Hastings, Senior Circuit Judge, and Kiley and Sprecher, Circuit Judges.

Author: Sprecher

SPRECHER, Circuit Judge.

This appeal raises two principal issues: (1) whether promissory notes with a maturity not exceeding nine months but offered to the public as an investment are "securities" within the definition of the Securities Exchange Act of 1934 and (2) whether the representative of an antagonistic class can properly intervene and assume representation of the plaintiff class without notice to the members of that class?

Plaintiff, Henry T. Sanders, filed his complaint on March 12, 1970, against John Nuveen & Co., Inc., a broker-dealer in securities, one of its registered representatives, and its directors and controlling persons. The complaint charged defendants with a scheme and artifice to defraud plaintiff and others in his class by selling to them short-term commercial paper issued by Winter & Hirsch, Inc. but owned by Nuveen. Plaintiff's claim was based on the Securities Act of 1933, 15 U.S.C. § 77a, the Securities Exchange Act of 1934, 15 U.S.C. § 78a, Rule 10b-5, 17 C.F.R. § 240.10b-5, and the Rules of Fair Practice of the National Association of Securities Dealers.

On May 18, 1970, the defendants moved to strike certain allegations of the complaint and expressly attacked the class-action aspects of the complaint. They also challenged the jurisdiction of the court under the 1934 act on the ground that the short-term commercial paper involved was not a "security." The district court denied the motion to strike on October 8, 1970.

On October 19, 1970, the plaintiff served on defendants his motion, to be presented to the court on November 2, requesting that a notice be sent to the class represented by plaintiff as provided in Rule 23(c) (2) of the Federal Rules of Civil Procedure. The class suggested was "all persons who were purchasers of short-term commercial paper which was issued by Winter & Hirsch, Incorporated, and sold by John Nuveen & Co., Inc."

On October 29, the First National Bank of Chicago and the Harris Trust and Savings Bank sought leave to intervene on their own behalf and "on behalf of certain creditors of Winter & Hirsch, Incorporated."

The motion to intervene stated that on March 11, 1970 (one day prior to the filing of plaintiff's suit), the creditors of Winter & Hirsch had met and had elected an informal creditors' committee. The creditors' committee, working with the management of Winter & Hirsch, had negotiated with Mercantile Financial Corp. a purchase agreement relating to substantially all of Winter & Hirsch's loan receivables; the agreement required certain waivers by holders of long-term debt obligations. The motion also stated that the creditors' committee had developed a liquidating trust to become effective upon the execution and delivery of a "Consent and Agreement" by all the lenders of funds to Winter & Hirsch, including plaintiff.

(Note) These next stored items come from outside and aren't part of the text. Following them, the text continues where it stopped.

O 10.353 11.046 9.901
O 0.098 11.702 9.862
Ga 1.891 12.111 9.944
In 3.308 2.35 9.975
Ga 3.72 5.342 9.951
O 2.267 4.192 10.092
Ga 9.383 12.585 10.057
Ga 0.179 8.002 10.194
Ga 4.985 12.153 10.165
In 12.508 1.202 10.257
O 7.163 1.99 10.328
O 9.947 4.074 10.327
O 9.177 7.743 10.272
O 1.665 1.008 10.398
Ga 3.192 8.27 10.605
Zn 8.791 2.629 10.918
O 12.648 3.24 11.017
O 4.74 9.167 11.019
O 3.388 11.675 10.973
In 8.913 5.814 11.24
Zn 11.717 11.195 11.399
O 4.569 5.521 11.563
Ga 6.123 1.411 11.688
O 5.883 12.529 11.718
Ga 11.103 3.779 11.777
O 8.886 12.799 11.801
O 4.554 2.494 11.897
O 12.859 8.397 11.926
O 12.072 0.14 12.043
O 7.752 4.192 11.96
In 9.056 8.941 11.953
Zn 5.844 4.228 12.086
O 2.708 7.532 12.227
O 7.248 9.909 12.151
O 10.705 5.408 12.458
O 10.703 10.008 12.555
Zn 7.456 11.778 12.595
O 10.004 2.523 12.67
Ga 5.62 9.226 12.69
O 8.416 7.124 12.828
Ga 3.554 11.702 12.83

A periodic cell (Ga36In12O95Zn24, charge +2), relaxed in HSE06:
167
Lattice="12.9295 0 0 0 12.9295 0 0 0 12.9295" pbc="T T T"
Zn 10.362 0.57 0.006
Zn 0.859 0.308 0.061
Ga 4.1 6.543 0.086
Ga 1.106 7.699 0.195
O 1.733 11.451 0.164
O 1.997 1.925 0.55
O 6.745 1.921 0.46
O 5.555 7.593 0.512
Ga 3.803 1.934 0.618
O 4.66 10.478 0.735
In 8.349 3.336 0.908
O 0.405 6.199 0.933
O 4.236 0.16 0.95
O 6.043 5.043 0.992
Ga 7.221 6.51 1.19
In 11.317 6.206 1.283
Ga 11.019 9.777 1.41
O 3.256 5.657 1.455
O 7.25 12.111 1.643
O 1.574 8.725 1.685
O 10.344 12.495 1.653
O 0.202 0.622 1.843
Ga 1.335 10.563 1.752
Ga 6.829 0.967 2.035
O 8.545 5.073 1.973
O 9.239 9.954 2.023
O 4.256 2.952 2.101
O 10.79 8.028 2.09
O 12.424 10.773 2.077
Ga 4.671 4.731 2.173
Zn 1.445 5.203 2.222
Ga 1.307 1.997 2.288
Ga 8.883 11.676 2.443
O 8.366 1.884 2.49
In 4.9 11.624 2.545
O 7.386 7.67 2.608
Ga 11.88 12.627 2.743
O 0.648 3.57 2.811
O 2.654 11.375 2.809
O 11.205 5.178 3.06
Ga 9.079 8.312 3.069
Ga 2.223 8.016 3.32
O 5.626 0.629 3.403
Ga 9.308 4.984 3.631
Zn 5.66 7.538 3.608
O 3.975 8.379 3.561
O 2.305 1.291 3.729
O 5.21 5.578 3.662
O 11.21 1.208 3.79
Zn 4.092 1.977 3.793
O 1.539 6.393 3.846
Zn 11.938 3.437 3.878
Ga 9.388 1.465 3.993
O 9.114 12.361 4.113
Ga 1.866 12.455 4.081
O 9.492 6.772 4.251
O 5.444 10.679 4.282
O 0.026 12.341 4.35
O 9.854 3.403 4.462
Zn 11.482 6.495 4.54
O 1.667 9.337 4.481
O 8.951 9.365 4.638
Zn 7.006 9.823 5.111
In 3.661 9.869 5.09
In 5.863 4.548 5.245
O 7.901 4.874 5.218
Zn 6.28 1.137 5.286
O 5.006 2.708 5.313
O 8.14 1.612 5.377
O 6.476 7.923 5.386
Ga 12.12 0.71 5.49
O 12.515 5.226 5.635
Ga 1.372 5.757 5.574
Zn 8.054 6.849 5.613
O 2.796 11.856 5.571
O 12.429 2.606 5.677
O 11.647 8.034 5.759
Zn 0.388 9.05 5.787
Ga 9.45 11.722 5.824
Ga 8.548 3.278 6.054
Ga 9.999 8.837 6.066
O 2.321 4.324 6.166
O 10.587 0.163 6.39
O 7.757 11.155 6.367
O 0.612 0.537 6.796
In 1.326 2.54 6.778
O 1.177 7.208 6.778
O 10.442 10.453 6.755
Ga 11.681 3.954 6.856
O 5.223 5.533 6.931
O 3.911 8.867 6.886
Ga 1.545 11.876 6.939
Zn 5.319 7.546 6.95
O 5.87 0.417 7.058
O 9.075 7.64 7.1
O 0.448 10.459 7.094
Zn 3.908 3.963 7.232
O 9.978 3.079 7.258
O 7.213 3.291 7.436
Zn 4.011 0.461 7.612
O 10.837 5.438 7.606
In 12.178 6.917 7.66
Ga 6.987 12.02 7.728
Zn 9.886 1.227 7.808
O 3.099 2.183 7.758
Zn 2.494 8.091 7.912
O 0.033 3.473 8.202
O 2.754 12.052 8.316
Zn 6.393 4.802 8.4
O 6.565 8.028 8.434
In 11.773 10.578 8.408
Zn 6.584 1.794 8.504
Zn 9.459 4.531 8.538
O 8.324 0.087 8.559
Ga 8.255 7.456 8.715
O 11.941 8.564 8.908
O 5.964 11.167 9.004
O 4.725 4.018 9.133
O 7.962 5.639 9.141
O 3.606 6.996 9.281
O 4.798 0.937 9.494
Zn 5.824 9.323 9.463
O 10.565 1.126 9.643
O 0.144 6.212 9.577
O 1.78 8.865 9.65
Ga 0.48 4.425 9.743
O 10.368 11.062 9.882
O 0.112 11.693 9.862
Ga 1.894 12.124 9.932
In 3.306 2.356 9.962
Ga 3.719 5.336 9.971
Ga 9.406 12.601 10.041
O 2.266 4.188 10.099
Ga 0.194 8.006 10.21
Ga 4.983 12.168 10.168
In 12.514 1.201 10.283
O 7.146 2.009 10.339
O 9.931 4.086 10.343
O 9.152 7.732 10.289
O 1.659 1.021 10.361
Ga 3.206 8.258 10.606
Zn 8.765 2.655 10.942
O 12.628 3.249 11
O 4.74 9.176 11.01
O 3.385 11.699 10.975
In 8.902 5.81 11.257
Zn 11.707 11.184 11.392
O 4.571 5.52 11.568
Ga 6.116 1.417 11.697
O 5.892 12.54 11.711
Ga 11.097 3.787 11.778
O 8.901 12.803 11.78
O 4.546 2.488 11.9
O 12.885 8.396 11.939
O 12.075 0.129 12.042
O 7.749 4.198 11.992
In 9.04 8.919 11.969
Zn 5.835 4.22 12.108
O 7.254 9.908 12.147
O 2.733 7.528 12.231
O 10.691 5.4 12.482
O 10.685 9.984 12.552
Zn 7.468 11.781 12.578
O 10.006 2.525 12.669
Ga 5.618 9.241 12.68
O 8.407 7.112 12.836
Ga 3.55 11.706 12.831

A periodic cell (Ga36In12O95Zn24, charge +2), relaxed in r2SCAN:
167
Lattice="12.9295 0 0 0 12.9295 0 0 0 12.9295" pbc="T T T"
Ga 4.058 6.666 0.083
Ga 1.057 7.688 0.065
O 1.757 11.464 0.103
O 6.79 1.909 0.499
O 2.127 2.031 0.482
Ga 3.926 1.983 0.637
O 5.533 7.609 0.684
O 4.663 10.497 0.77
In 8.345 3.369 0.91
O 0.43 6.179 0.876
O 4.264 0.183 0.961
O 6.132 5.037 1.037
Ga 7.254 6.55 1.172
In 11.348 6.197 1.324
O 3.282 5.699 1.442
Ga 11.03 9.746 1.391
O 0.183 0.7 1.608
O 1.509 8.717 1.586
Ga 1.34 10.578 1.679
O 7.265 12.155 1.688
O 10.317 12.551 1.663
O 8.634 5.121 2.006
O 12.427 10.813 1.99
Ga 6.873 1.028 2.106
Ga 1.34 2.005 2.143
O 4.35 2.997 2.134
O 9.277 9.954 2.057
Ga 4.718 4.793 2.184
Zn 1.494 5.196 2.157
O 10.843 8.02 2.171
In 4.95 11.694 2.523
Ga 8.898 11.67 2.452
O 8.371 1.999 2.607
O 7.429 7.691 2.616
Ga 11.927 12.692 2.592
O 0.683 3.575 2.728
O 2.654 11.36 2.788
O 11.24 5.161 3.109
Ga 9.102 8.343 3.127
Ga 2.195 8.008 3.219
O 5.639 0.673 3.447
Zn 5.68 7.572 3.549
O 3.955 8.355 3.522
O 2.302 1.302 3.604
O 11.188 1.4 3.714
Zn 11.955 3.33 3.663
Ga 9.305 5.06 3.714
O 5.166 5.619 3.726
Zn 4.06 2.008 3.798
O 1.545 6.376 3.808
Ga 1.845 12.496 4.008
Ga 9.361 1.363 4.058
O 9.118 12.371 4.13
O 5.452 10.685 4.242
O 12.912 12.454 4.224
O 9.501 6.829 4.336
O 1.595 9.348 4.343
Zn 11.552 6.587 4.449
O 8.955 9.422 4.682
O 9.997 3.677 4.815
In 3.584 9.959 4.929
Zn 6.986 9.855 5.126
O 7.829 4.911 5.21
Zn 6.231 1.148 5.33
In 5.783 4.517 5.312
Ga 12.116 0.782 5.432
O 8.093 1.705 5.372
O 4.909 2.681 5.366
O 6.455 7.958 5.405
O 2.752 11.903 5.506
Ga 1.45 5.79 5.56
O 12.418 2.688 5.696
O 12.552 5.359 5.693
Zn 8.019 6.858 5.705
O 11.671 8.062 5.723
Zn 0.433 9.027 5.747
Ga 9.449 11.72 5.868
Ga 10.039 8.865 6.08
Ga 8.409 3.333 6.164
O 10.532 0.275 6.272
Ga 11.215 4.022 6.294
O 2.263 4.359 6.336
O 7.719 11.209 6.339
Zn 4.932 7.487 6.542
O 0.574 0.539 6.726
O 3.82 8.943 6.738
O 1.277 7.272 6.757
O 10.512 10.491 6.773
O 5.194 5.661 6.948
Ga 1.554 11.917 6.923
In 1.197 2.583 6.984
O 5.87 0.483 7.131
O 8.997 7.78 7.149
O 0.578 10.39 7.101
O 9.823 3.046 7.368
O 6.975 3.431 7.393
Zn 3.849 4.014 7.403
O 10.663 5.45 7.383
In 12.289 6.717 7.515
Zn 3.989 0.547 7.689
Zn 9.908 1.189 7.846
Ga 6.992 12.054 7.756
O 3.039 2.235 7.904
Zn 2.412 8.388 7.944
O 2.741 12.122 8.305
In 11.883 10.433 8.434
Zn 6.44 5.014 8.464
O 8.47 12.847 8.516
Zn 6.396 1.979 8.553
O 0.057 2.866 8.711
Zn 9.653 4.523 8.68
O 11.95 8.366 8.77
Ga 8.892 7.494 8.929
O 5.988 11.184 9.04
O 4.781 4.2 9.162
O 8.082 5.798 9.203
O 3.358 7.078 9.297
O 4.798 1.037 9.546
O 12.72 5.882 9.567
O 2.22 9.506 9.589
O 10.538 1.06 9.705
O 8.097 8.838 9.837
Ga 2.015 11.368 9.846
O 0.173 11.577 9.823
O 10.447 10.873 9.92
Ga 0.426 4.204 9.957
Ga 3.653 5.426 10.003
Zn 6.438 9.611 10.049
Ga 9.484 12.41 10.016
In 12.633 1.18 10.149
In 3.155 2.269 10.153
O 2.262 4.205 10.186
Ga 5.029 12.252 10.18
O 7.268 1.995 10.27
O 10.002 3.938 10.425
O 10.102 7.255 10.434
Ga 12.007 7.421 10.379
Ga 3.303 8.432 10.576
O 1.701 0.879 10.724
Zn 9.052 2.237 10.807
O 3.51 11.606 10.976
O 4.964 9.013 11.087
O 12.71 3.137 11.35
In 8.927 5.642 11.351
Zn 11.811 11.129 11.403
O 4.567 5.65 11.576
Ga 6.228 1.517 11.678
In 9.068 8.926 11.732
O 5.948 12.631 11.719
O 8.934 12.767 11.729
O 12.735 8.206 11.809
O 12.088 0.069 11.94
O 4.637 2.566 11.913
Ga 11.114 3.649 11.94
O 7.691 4.13 11.988
Zn 5.808 4.323 12.102
O 2.731 7.683 12.192
O 7.277 9.965 12.246
O 10.699 9.938 12.531
O 10.644 5.255 12.633
Zn 7.486 11.847 12.619
Zn 1.003 0.429 12.687
O 9.963 2.41 12.729
O 8.321 7.147 12.69
Ga 5.668 9.241 12.815
Ga 3.576 11.733 12.824
Zn 10.446 0.487 12.876

A periodic cell (Ga36In12O95Zn24, charge +2), relaxed in HSE06:
167
Lattice="12.9295 0 0 0 12.9295 0 0 0 12.9295" pbc="T T T"
Ga 4.078 6.644 0.08
Ga 1.081 7.682 0.06
O 1.762 11.464 0.116
O 6.786 1.905 0.504
O 2.126 2.022 0.498
Ga 3.919 1.976 0.642
O 5.528 7.617 0.681
O 4.673 10.506 0.769
In 8.348 3.352 0.914
O 0.443 6.184 0.879
O 4.261 0.176 0.959
O 6.101 5.062 1.015
Ga 7.249 6.543 1.168
In 11.378 6.217 1.317
O 3.285 5.686 1.43
Ga 11.027 9.749 1.379
O 0.174 0.703 1.607
O 1.524 8.713 1.584
Ga 1.342 10.569 1.681
O 7.281 12.154 1.689
O 10.328 12.552 1.672
O 8.576 5.085 2.024
O 12.429 10.803 1.984
Ga 6.872 1.016 2.105
Ga 1.334 1.997 2.149
O 4.353 2.997 2.129
O 10.83 8.023 2.145
O 9.292 9.966 2.072
Ga 4.715 4.789 2.177
Zn 1.498 5.188 2.159
In 4.928 11.695 2.526
Ga 8.907 11.678 2.458
O 8.377 1.975 2.594
O 7.437 7.694 2.597
Ga 11.935 12.685 2.592
O 0.681 3.565 2.73
O 2.645 11.36 2.792
O 11.225 5.174 3.083
Ga 9.1 8.35 3.121
Ga 2.202 8.004 3.222
O 5.64 0.665 3.443
Zn 5.684 7.579 3.532
O 3.954 8.357 3.529
O 2.308 1.292 3.598
O 11.184 1.408 3.728
Zn 11.948 3.346 3.664
Ga 9.302 5.065 3.7
O 5.18 5.619 3.707
Zn 4.067 2.005 3.789
O 1.575 6.366 3.811
Ga 9.36 1.355 4.049
Ga 1.842 12.495 4.012
O 9.125 12.368 4.138
O 5.431 10.687 4.233
O 12.91 12.465 4.219
O 9.498 6.829 4.319
O 1.598 9.332 4.349
Zn 11.53 6.591 4.452
O 8.947 9.41 4.685
O 10.002 3.706 4.813
In 3.577 9.95 4.932
Zn 6.981 9.876 5.128
O 7.829 4.915 5.219
Zn 6.232 1.167 5.341
In 5.795 4.531 5.286
Ga 12.111 0.796 5.429
O 8.097 1.723 5.354
O 4.921 2.706 5.351
O 6.467 7.968 5.388
O 2.734 11.884 5.506
Ga 1.434 5.78 5.556
O 12.411 2.699 5.716
O 12.538 5.372 5.672
Zn 8.032 6.872 5.696
O 11.662 8.069 5.727
Zn 0.424 9.041 5.751
Ga 9.451 11.731 5.881
Ga 10.034 8.873 6.085
Ga 8.41 3.339 6.16
O 10.539 0.277 6.281
Ga 11.211 4.036 6.292
O 2.237 4.354 6.346
O 7.72 11.229 6.346
Zn 4.958 7.482 6.513
O 0.585 0.556 6.702
O 3.827 8.923 6.72
O 1.267 7.258 6.757
O 10.498 10.493 6.779
O 5.198 5.65 6.921
Ga 1.537 11.924 6.92
In 1.182 2.588 7.002
O 5.862 0.487 7.14
O 0.535 10.421 7.087
O 9.007 7.777 7.157
O 9.82 3.063 7.36
O 6.992 3.419 7.399
Zn 3.849 3.993 7.378
O 10.7 5.446 7.409
In 12.29 6.733 7.515
Zn 3.975 0.533 7.703
Zn 9.914 1.207 7.846
Ga 6.995 12.072 7.766
O 3.025 2.225 7.904
Zn 2.457 8.315 7.938
O 2.717 12.105 8.307
Zn 6.444 5.009 8.438
In 11.875 10.427 8.439
O 8.469 12.87 8.523
Zn 6.382 1.989 8.57
O 0.067 2.891 8.731
Zn 9.655 4.528 8.685
O 11.931 8.366 8.771
Ga 8.9 7.493 8.936
O 5.996 11.198 9.049
O 4.788 4.186 9.136
O 8.084 5.805 9.204
O 3.403 7.043 9.294
O 4.772 1.027 9.554
O 12.747 5.907 9.566
O 2.268 9.446 9.57
O 10.54 1.093 9.708
O 8.114 8.835 9.85
Ga 2.024 11.281 9.824
O 10.453 10.916 9.899
O 0.2 11.466 9.859
Ga 0.444 4.235 9.964
Ga 3.678 5.394 10.002
Ga 9.493 12.443 10.017
In 3.133 2.255 10.145
Zn 6.457 9.62 10.051
In 12.607 1.265 10.196
O 2.276 4.196 10.193
Ga 5.016 12.247 10.185
O 7.247 1.994 10.292
O 9.991 3.956 10.44
O 10.104 7.245 10.441
Ga 12.007 7.427 10.38
Ga 3.341 8.387 10.573
O 1.658 0.931 10.734
Zn 9.026 2.266 10.83
O 3.493 11.606 10.973
O 4.979 9.016 11.084
O 12.695 3.195 11.36
In 8.919 5.644 11.357
Zn 11.818 11.127 11.388
O 4.587 5.642 11.566
Ga 6.213 1.502 11.692
In 9.057 8.909 11.746
O 5.939 12.622 11.719
O 8.933 12.777 11.728
O 12.742 8.179 11.819
O 12.079 0.081 11.924
O 4.63 2.551 11.918
Ga 11.096 3.679 11.955
O 7.702 4.129 12.007
Zn 5.811 4.299 12.108
O 2.749 7.66 12.186
O 7.28 9.96 12.25
O 10.688 9.925 12.521
Zn 7.487 11.845 12.616
Zn 0.997 0.421 12.686
O 9.967 2.422 12.737
O 10.62 5.268 12.664
O 8.303 7.14 12.68
Ga 5.668 9.243 12.814
Ga 3.574 11.725 12.823
Zn 10.444 0.492 12.88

At the same time that they sought to intervene, the two banks also moved that the district court enter an order pursuant to Rule 23(d) directing the plaintiff to execute a "Consent and Agreement" on a stipulation by all parties that its execution would "not constitute a dismissal or compromise under Federal Rule 23(e)."

The banks' motions were not accompanied by any pleadings in the Rule 7(a) sense of complaints or answers, or by documents seeking to adopt pleadings already on file.

Plaintiff's counsel were notified by telephone the night before that the banks were going to appear before the district judge on October 29; counsel were given copies of the motions at 10 a. m. on the 29th as court convened. The court continued the matter to 1:45 p. m., at which time the plaintiff filed written objections to the motions. The court heard argument by the parties but no evidence in the afternoon, at which time the court requested the parties to attempt to agree on an order. The banks delivered a proposed form of order to plaintiff's counsel at 4 p. m. and advised them that they would reappear in court at 4:30. Plaintiff's counsel replied that they would need some time to read the proposed order and confer with their client. They appeared at the courtroom at 4:50 to learn that the judge had entered an order at 4:35 and left the bench. The order permitted the banks to intervene and directed the plaintiff to sign the stipulation and consent by 5 p.m. or the class aspects of the complaint would be stricken. The intervention was allowed on behalf of creditors including all members of the class which plaintiff sought to represent.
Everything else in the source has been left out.